You will find most of the drivers with more than a years experience running local or shortline out of the terminals. There's a few OTR teams who've been around for ages and some O/O's on the flatbed side as well, but generally the dry van company side is a place for rooks to come and go pretty quick. Honestly, W/S would be a much better company if they were not paying wages from the 90's. I believe it's part of their business model to rely mostly on rooks out of school, keep the wages low and put a new one in after they've had enough. I had to leave to benefit myself as the places I were delivering to as a local hourly driver, the warehouse workers were making as much or more than me! Otherwise I didn't have very many issues at all, I loved the lanes W/S kept me on when I ran OTR and everyone at the time was very helpful. But as noted, the equipment does tend to get its full life use out of it before being turned in. You don't see much W/S stuff being used in a 2nd life after this company sells it LOL!
I came by someone's FB on one of those trucking groups the other day that was just starting out in my 05' that was given to me brand new! Had black corners on both sides of the bumper, boy the stories that thing could tell after I left lol.
I worked there 2 yrs and have nothing bad to say about them. Perfect, nope, every rose has a thorn, but for starter company, I say as close as you can get. Never had a pay or home time issue. Never had a truck issue they didnt fix instantly without question. Everyone has their own experience, sorry hours wasnt better, they're good people. And those 20 stop LTL runs are what all newbs should be on, especially to the mom and pop stores built for horse and buggies, best experience & skill builder you can get in trucking. I made over $1000/wk running those, they paid good.

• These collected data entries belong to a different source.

First-principles data

formula & space group & functional & plasma frequency [eV] & rms Fermi velocity [×10⁵ m/s] & resistivity times mean free path [×10⁻¹⁶ Ω m²] & lowest plasma frequency [eV] & highest plasma frequency [eV] & resistivity times mean free path along best axis [×10⁻¹⁶ Ω m²] \\
\hline
BaSr$_2$ & Immm & DFT (r2SCAN) & 1.68 & 2.38 & 44.9 & 1.46 & 1.94 & 35.3 \\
DFT results

r²SCAN+rVV10 predicts that tetrakis(tert-butoxo)hafnium adsorbed on a full inhibitor layer of acetic acid (bound by AcOH + OH* → C2H3O2* + H2O; 3.4 per nm²) on OH-terminated amorphous SiO2 (4.1 OH nm⁻²) (1.45 nm² periodic slab model) (remark: one patch of a glass that a learned potential made; the slab has a lower form) has a d(Hf_mol···O_inh), shortest of 2.38 Å, a vertical distance of the precursor's Hf above the undisturbed layer's highest heavy atom of 0.9 Å and a Bader charge of the adsorbate of 0.04 e.

DFT (r2SCAN) predicts that an O atom (bonded to 1 In, 1 Ga and 1 Zn; 2.38 Å from the defect) at interstitial H (charge +1; as a hydroxyl; nearest metals Ga at 2.3 Å, Zn at 2.6 Å, Zn at 2.9 Å, Zn at 3.6 Å and Zn at 3.6 Å) in InGaZnO4 (amorphous, low density, 5.53 g/cm³) (remark: such values missed their lab check; a learned potential made the glass; includes a lasting rearrangement of the glass) has a ¹⁷O C_Q of 5.29 MHz and a quadrupole asymmetry parameter η of 0.47.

amorphous InGaZnO4 of low density (5.53 g/cm³), In atom (bonded to 5 O; 3.64 Å from the defect) at interstitial H (charge +1; as a hydroxyl; nearest metals Ga at 2.3 Å, Zn at 2.6 Å, Zn at 2.9 Å, Zn at 3.6 Å and Zn at 3.6 Å)
functional: HSE06 on r2SCAN geometries
remark: such values missed their lab check, which had only other elements; a learned potential made the glass; includes a lasting rearrangement of the glass
quadrupole coupling C_Q of ¹¹⁵In: 184 MHz

amorphous oxide with a metal composition of In:Ga:Zn = 4:1:1, In atom (bonded to 6 O; 2.57 Å from the defect) at interstitial H (charge +1; as a hydroxyl; nearest metals In at 2.5 Å, In at 2.6 Å, In at 2.8 Å, Ga at 3.1 Å and In at 3.1 Å)
functional: LAK on r2SCAN geometries
remark: such values missed their lab check, which had only other elements; a learned potential made the glass; the sign means little, as η is near 1
quadrupole coupling C_Q of ¹¹⁵In: 237 MHz

amorphous indium gallium oxide with an atomic In:Ga ratio of 3:1, In atom (bonded to 5 O at 2.10 to 2.18 Å), defect-free quenched configuration #4
functional: DFT (r2SCAN)
remark: such values missed their lab check, which had only other elements; a learned potential made the glass
quadrupole coupling C_Q of ¹¹⁵In: 144 MHz
field-gradient asymmetry η: 0.45

amorphous oxide with a metal composition of In:Ga:Zn = 4:2:3, In atom (bonded to 5 O at 2.02 to 2.33 Å), defect-free quenched configuration #3
functional: LAK on r2SCAN geometries
remark: such values missed their lab check, which had only other elements; a learned potential made the glass
quadrupole coupling C_Q of ¹¹⁵In: 193 MHz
Crystal; Symmetry; System; Theory; Remark; Interatomic distance of the most elongated Zn-O neighbor pair at 31.5% applied shear strain [Å]; Interatomic distance of the most elongated Zn-O neighbor pair at 32.6% applied shear strain [Å]; Interatomic distance of the most elongated Zn-O neighbor pair at 35% applied shear strain [Å]
ZnO; P6_3mc, hexagonal; wurtzite phase, under pure shear stress on the (10-10) plane in the [0001] direction; r2SCAN; past the first instability in r2SCAN; 2.060; 2.072; 2.123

rhombohedral AuPd (R-3m) (+1% isotropic strain within the (0001) plane) was studied in SCAN, where its density of states within about 0.2 eV of the Fermi level equals 0.612 states/eV per atom and its mean Fermi velocity equals 5.224 10⁵ m/s.
hexagonal ReTe4W (P-6m2) (pressurized to 6 GPa) was studied in r2SCAN, where its density of states within about 0.2 eV of the Fermi level equals 0.533 states/eV per atom.
Within r2SCAN, HgGa2As2 (Cmmm) (remark: doubtful: the k-mesh, or the interpolation on it, may be too coarse) is found to have a density of states within about 0.2 eV of the Fermi level of 0.392 states/eV per atom.
Within LDA, trigonal MoN3Ti2 (P-3m1) (pressurized to 1.5 GPa) is found to have a density of states within about 0.2 eV of the Fermi level of 0.505 states/eV per atom.
Within PW91, trigonal N2NbV (P3m1) is found to have a density of states within about 0.2 eV of the Fermi level of 0.566 states/eV per atom and a mean Fermi velocity of 2.598 10⁵ m/s.
Within PBEsol, monoclinic ordered Hf0.5Ti0.5GeSi (C2) (+2.4% isotropic strain within the (001) plane) is found to have a density of states within about 0.2 eV of the Fermi level of 0.346 states/eV per atom, an energy relative to the unstrained cell of 15.41 meV/atom and a mean in-plane stress, positive in tension of 6.332 GPa.
Co2Cu (P4/mmm) was studied in PBE, where its density of states within about 0.2 eV of the Fermi level equals 1.461 states/eV per atom, its mean Fermi velocity equals 2.372 10⁵ m/s, its spin polarisation near the Fermi level equals -80.49 % and its largest spin moment on one atom equals 1.769 μB.
Within PBEsol, tetragonal Ba2O6TaTi (P4/mmm) (+1% equibiaxial strain in (001), other strain components zero) is found to have a density of states within about 0.2 eV of the Fermi level of 0.222 states/eV per atom, an energy relative to the unstrained cell of 3.208 meV/atom and a mean in-plane stress, positive in tension of 4.308 GPa.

{"formula": "CaLaScO4 (calcium lanthanum scandium oxide)", "sg": "I4mm", "xc": "DFT-r2SCAN", "remark": "doubtful", "mh* (harmonic average over directions) [m_e]": 1.345}
{"formula": "berndtite (SnS2)", "sg": "P-3m1", "case": "biaxially strained by -0.8% in the (0001) plane", "xc": "PBE+D3(BJ)", "mh* (harmonic average over directions) [m_e]": 0.904, "ΔE vs. the undeformed cell [meV atom⁻¹]": 1.348, "avg. in-plane stress (+ = tension) [GPa]": -1.212}
{"formula": "InGa2AlO6", "sg": "R3", "case": "+3% uniaxial strain along [0001], other dimensions held", "xc": "DFT-PBEsol", "remark": "doubtful", "mh* (harmonic average over directions) [m_e]": 1.552}
{"formula": "Y2Ge2O5", "sg": "P-3m1", "xc": "DFT-PBE", "mh* (harmonic average over directions) [m_e]": 1.542}
{"formula": "ordered Hf0.25Ti0.75O2", "sg": "Cmmm", "case": "biaxially strained by +0.75% in the (010) plane", "xc": "DFT-PBE", "mh* (harmonic average over directions) [m_e]": 2.460, "ΔE vs. the undeformed cell [meV atom⁻¹]": 2.234, "avg. in-plane stress (+ = tension) [GPa]": 4.202}
{"formula": "Sr2Bi2O4BrCl", "sg": "Amm2", "case": "-1.5% biaxial strain in the (001) plane", "xc": "DFT-PBEsol", "mh* (harmonic average over directions) [m_e]": 2.586}
{"formula": "CuAlTi2O6 (copper aluminum titanium oxide)", "sg": "R3", "xc": "DFT-r2SCAN", "remark": "doubtful", "mh* (harmonic average over directions) [m_e]": 5.115}
{"formula": "HInO2", "sg": "Pmn2_1", "xc": "DFT-PBEsol", "mh* (harmonic average over directions) [m_e]": 0.981}
{"formula": "LuAlO3", "sg": "C2/m", "case": "at 6 GPa", "xc": "DFT-PBE", "remark": "doubtful", "mh* (harmonic average over directions) [m_e]": 1.281}
{"formula": "AlScInN3 (aluminum scandium indium nitride)", "sg": "C2/m", "case": "C2 ordering, 57% unlike pairs", "xc": "DFT-PBEsol", "mh* (harmonic average over directions) [m_e]": 0.559, "ΔE relative to the Imm2 configuration [meV atom⁻¹]": -14.13}
{"formula": "RbAlPBr", "sg": "Cc", "xc": "vdW-DF-C09", "mh* (harmonic average over directions) [m_e]": 1.718}
{"formula": "Ba2ZnBiSb (barium zinc bismuth antimonide)", "sg": "Ima2", "case": "ε_biax = +2.4% in the (100) plane, all other strains zero", "xc": "DFT-PBE", "mh* (harmonic average over directions) [m_e]": 0.187, "ΔE vs. the undeformed cell [meV atom⁻¹]": 9.005, "avg. in-plane stress (+ = tension) [GPa]": 1.518}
α-quartz SiO2(0001) with 9.7 geminal silanols per nm², C atom (in CH2; bonded to 2 H, and to O and Si of the surface) of reacted CH2 (turned into CH3O (with OH from the slab, on Si)), coverage 0.70 per nm²; PBEsol ΔSCF on r2SCAN+rVV10 geometries (remark: its lab check passed, but had no case like this; other products may be lower); core-level C 1s binding energy (from the vacuum level of the adsorbate-free surface, calibrated to one measured line): 291.68 eV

crystal & space group & theory & remark & enthalpy of mixing ΔH$_{mix}$ from the R3m end members HgZn$_{4}$SeTe$_{4}$ and HgMg$_{4}$SeTe$_{4}$ [meV per atom] \\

Watkins shepard is probably the best company a rookie can start with. you run with them everyone else seems easy. you got the shaft on getting a truck but **** happens. I think Detroit drivers got it the worst for hometime due to geography.i started with them and im a better driver for it. didn't work out for me either but im not gonna complain about it just find a new company and keep truckin. the best part about ws Is the freedom, the regional dispatchers aint constantly hovering over you I do miss the freedom. ltl wasn't for me I like long hauls and had to get out of the ne got sick of being up there all the time I now run the se and sw much more laid back. as for the trucks take a look at a knight truck then a ws truck, they are the same ws gets their trucks from knight at around 400000 mi so very few people get a new truck picked my truck up at knight in carlise pa. ws trucking is an acquired taste some like it some don't but they are not as bad your post says
ltl and the ne. i ran regional out of conover. nothing bad about ws just my preference to run below the mason Dixon and truckload no touch. but for people who want freedom ws is the way to go do to the regional dispatcher setup
they did...they dont anymore. I think we have bought like 300 brand new trucks or more in the last year, and are still getting more.
Pretty much all of this. I personally like the latitude W/S gives its drivers. The wages suck pretty badly, and I'll likely leave at some point in the future, but I'd say I have mostly positive things to say.